> Work instructions: Among the lines of the records, find all that carry the word "applied" and copy them.

> Entries provided:

First-principles data

At the r²SCAN level, MgPtGa3 (100) (space group I4mm) (3.8 Å thick film) shows an E_surf of 0.94 J/m².

According to r²SCAN, TaNb2WCo8 (space group P3m1) has a density of states within about 0.4 eV of the Fermi energy of 1.405 states/eV per atom.

At the PBEsol+SOC level, a (001) film of YS (about 11 Å thick, with Lu for the outermost Y) shows a WF of 2.54 eV.

According to r2SCAN+D3(BJ), a neutral N vacancy (site 4 of 8) in Y3Sc2In3N8 (space group Cm) (32-atom cell) has a computed width of the largest electronic gap close to E_F of 0.715 eV and a computed HOMO-LUMO energy gap ΔE_HL of 0.000 eV.

According to HSE, Ti3Ni3GeSi2 (space group P-62m) has a density of states within about 0.2 eV of the Fermi energy of 0.369 states/eV per atom.

At the r²SCAN level, Na2RhF6 (space group P-31m) shows a largest local magnetic moment (spin contribution) of 0.738 Bohr magnetons.

According to HSE06+D3(BJ), a 2D form of Zr3S2Se4 (space group C2/m) (3 layers thick) has a computed band gap of 1.20 eV.

At the r2SCAN+D3(BJ) level, Cl substituting for Se (site 1 of 2) in 3R-NbSe2 (space group R3m) (1 in 32) (remark: doubtful: the cells may differ in a second way, such as a distortion that only some of them made, so their differences needn't come from the stated change) shows a density of states within about 0.4 eV of the Fermi energy of 0.612 states/eV per atom.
At the r2SCAN meta-GGA level, SrTcGe (space group P4/nmm) shows an E_f of -0.31 eV per atom.
At the r2SCAN+U level, copper nickel titanium oxide (Cu2NiTiO4) (space group P2/m, monoclinic) shows an E_f of -1.75 eV per atom.
According to r2SCAN+U, manganese iron chloride (Mn2FeCl6) (space group P4_2/mnm, tetragonal) has an E_f of -1.48 eV per atom.
According to r2SCAN+rVV10, intermetallic Ba4Bi3 (space group I-43d, cubic) has an E_f of -1.17 eV per atom.
According to r2SCAN+U, TlFeMoF6 (space group I-4m2) has an E_f of -2.52 eV per atom.
At the HSEsol level, rubidium gold antimonide (Rb3Au3Sb2) (space group R-3m, rhombohedral) shows an E_f of -0.47 eV per atom.
According to r2SCAN meta-GGA, sodium titanium antimonide (NaTiSb) (space group P4/nmm, tetragonal) has an E_f of -0.53 eV per atom.
According to r2SCAN meta-GGA, intermetallic Zr2Nb7Cu (space group R-3m, rhombohedral) has an E_f of 0.05 eV per atom.
At the r2SCAN meta-GGA level, titanium cobalt antimonide (Ti6CoSb) (space group Pm-3, cubic) shows an E_f of -0.23 eV per atom.
At the r2SCAN meta-GGA level, intermetallic LiCeBi2 (space group P4/nmm, tetragonal) shows an E_f of -0.82 eV per atom.
In the lab, CuF2 (P21/c) shows a formation enthalpy of -126.9 kcal/mol (298 K). According to r2SCAN meta-GGA, copper(II) fluoride (CuF2) (space group Pna2_1, orthorhombic) has an E_f of -1.82 eV per atom.
At the r2SCAN+U level, sodium manganese fluoride (NaMnF5) (space group C2/c, monoclinic) shows an E_f of -2.70 eV per atom.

r2SCAN run on magnesium lutetium niobium oxide Mg2LuNbO6 (space group No. 146) finished: density = 5.997 g/cm³, mean distance to the nearest neighbour = 2.001 Å, lattice constant a = 5.275 Å, lattice constant c = 14.22 Å, mean distance from the Lu site to its 6 nearest neighbours = 2.224 Å
r2SCAN run on Li2TlI3 (space group P-4m2), at 3 GPa finished: lattice constant a = 4.176 Å, lattice constant c = 10.48 Å, density = 5.440 g/cm³, mean distance to the nearest neighbour = 2.798 Å, shortest distance from I to its first shell of neighbours = 2.634 Å, longest distance from I to its first shell of neighbours = 2.663 Å
r2SCAN run on lithium barium antimonide LiBaSb (space group No. 194) finished: lattice constant a = 4.923 Å, lattice constant c = 9.187 Å, density = 4.583 g/cm³, mean distance to the nearest neighbour = 3.113 Å [experimental value: a = 4.898, c = 9.014 Å (293 K, diffraction)]
BEEF-vdW run on Mg2Be3S2Se3 (space group No. 160) finished: mean electron effective mass = 0.41 electron masses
When ZnAg3Ba2 (Fmmm) is calculated with r²SCAN, the Re εr at 633 nm wavelength is -10 and the imaginary permittivity ε″ at 633 nm is 12.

Calculated properties

| Formula | Space group | Theory | G [GPa] | Young's modulus (Y) [GPa] |
|---|---|---|---|---|
| Ge4Mo3N9 | P-6m2 | DFT-r2SCAN | 73 | 179 |
| Mg3(SO4)2(OH)2 | P43212 | DFT-r2SCAN | 42 | 108 |
| Hf6CI12 | R-3 | DFT-r2SCAN | 8 | 19 |
| HfZrCo2Sb2 | P-4m2 | DFT-r2SCAN | 89 | 222 |
| Hf3TaN4 | Pm-3m | DFT-r2SCAN | 160 | 406 |
| NaAgTiSe3 | P-31m | r2SCAN+rVV10 | 15 | 41 |
| lithiowodginite (LiTa3O8) | - | DFT-r2SCAN | 69 | 174 |
| Ca3MgO | Pm-3m | DFT-r2SCAN | 26 | 66 |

* Nb2WO8 in No. 65: PET-OMat-S (machine-learned potential) (remark: doubtful: the cell and its end members may not have kept one structure) energy of mixing from W3O8 and Nb3O8 in the Cmmm structure -129.7 meV/atom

Simulation summary

PBEsol predicts that monoclinic TaTi3Hf2N6 (No. 8) has a Ta-site bond length averaged over the 6 nearest neighbours of 2.189 Å.
r2SCAN predicts that orthorhombic TaNb3O8 (No. 65) (lattice parameters set to Nb3VO8 values) (remark: doubtful) has a Ta-site bond length averaged over the 6 nearest neighbours of 1.993 Å.
PBE+D3(BJ) predicts that monoclinic Mo2Ta2Se7Te (No. 6) has a Ta-site bond length averaged over the 6 nearest neighbours of 2.633 Å.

{"compound": "Au₂GdSr₂", "space_group": "#58", "method": "PBE+U", "formation enthalpy [eV/atom]": -0.61}
{"compound": "AgMg₂Li", "space_group": "#225", "method": "vdW-DF-C09", "formation enthalpy [eV/atom]": -0.20}
{"compound": "AlVNiO₄", "space_group": "#74", "method": "PBE+U", "formation enthalpy [eV/atom]": -2.46}
{"compound": "rock-salt GaTe", "method": "PBEsol+D3(BJ)", "remark": "doubtful: it includes the strain energy of another functional's geometry", "formation enthalpy [eV/atom]": -0.23, "experimental value": "GaTe (C2/m): formation enthalpy = -78 kJ/mol (298 K, calorimetry)"}
{"compound": "PtRuMn₆N₂", "space_group": "#123", "method": "GGA-PBE", "remark": "doubtful: it includes the strain energy of another functional's geometry", "formation enthalpy [eV/atom]": -0.36}
{"compound": "Pd₂MnSb", "space_group": "#221", "method": "TPSS", "remark": "doubtful: it includes the strain energy of another functional's geometry", "formation enthalpy [eV/atom]": -0.29}
{"compound": "Sn₂Rb₂H₅Br", "space_group": "#123", "method": "GGA-PBE", "formation enthalpy [eV/atom]": -0.13}
{"compound": "InAuCa₆", "space_group": "#12", "method": "r2SCAN+rVV10", "remark": "doubtful: it includes the strain energy of another functional's geometry", "formation enthalpy [eV/atom]": -0.29}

First-principles data

crystal & space group & case & method & remark & conduction-band effective mass [m0] & expt. \\
\hline
inverse spinel MgGa$_2$O$_4$ & Imma & uniaxially strained by +2.25% along [001], zero transverse strain & DFT-PBEsol & doubtful: the differences between the cells may be largely numerical noise or rounding & 0.25 & - \\
ZnSiS3 & Cc & -1.5% uniaxial strain along [001] & DFT-PBE & - & 0.50 & - \\
monoclinic W$_2$Mo$_2$S$_7$Se & Cm & (100) biaxial strain, ε = +1.2% & GFN1-xTB (tight binding) & - & 0.82 & - \\
monoclinic AgH$_4$GaO$_4$ & P2/m & - & DFT-PBE & - & 0.36 & - \\
trigonal ordered Sn$_{0.5}$Si$_{0.5}$C & P3m1 & keeping the PbSiC$_2$ lattice & DFT-PBE & - & 0.33 & - \\
monoclinic Ag$_3$Cu$_5$O$_4$ & Cm & - & DFT-PBEsol & doubtful: the k-points may have missed a band edge, or a crossing of bands & 0.99 & - \\
monoclinic RbKH$_4$N$_2$ & Pm & +1.5% strain applied along the [100] axis & DFT-PBEsol & - & 0.40 & - \\
tetragonal Sn$_2$InTaO$_6$ & P4/mmm & - & DFT-PBE & - & 0.26 & - \\
orthorhombic La$_3$TaO$_7$ & C222$_1$ & keeping the Y$_3$TaO$_7$ lattice & DFT-PBEsol & doubtful & 1.42 & - \\
cubic Ba$_7$CaSn$_8$O$_{24}$ & Pm-3m & - & DFT-PBEsol & - & 0.13 & - \\
cubic KBH$_4$ & F-43m & -1% strain applied along the [110] axis & DFT-r2SCAN & doubtful & 0.65 & - \\
rock-salt ZnO & Fm-3m & +1.6% biaxial strain in the (001) plane, other dimensions held & WC & - & 0.17 & unstrained ZnO (P63mc): electron mass 0.27 m_e (mean value) \\
tetragonal ordered Rb$_{0.6}$Na$_{0.4}$Br & I4/mmm & - & RPBE & - & 0.42 & - \\
Al₂GaInP₄ & R3m & -1.5% axial strain in the [0001] direction & DFT (LDA) & doubtful & 0.16 & - \\
cubic K$_2$ScBO$_4$ & F-43m & - & r²SCAN+SOC & - & 0.47 & - \\
SnSi7C8 & P3m1 & +2.4% biaxial strain in the (0001) plane, other dimensions held & DFT-PBEsol & - & 0.37 & - \\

> Finished task:
monoclinic RbKH$_4$N$_2$ & Pm & +1.5% strain applied along the [100] axis & DFT-PBEsol & - & 0.40 & - \\
cubic KBH$_4$ & F-43m & -1% strain applied along the [110] axis & DFT-r2SCAN & doubtful & 0.65 & - \\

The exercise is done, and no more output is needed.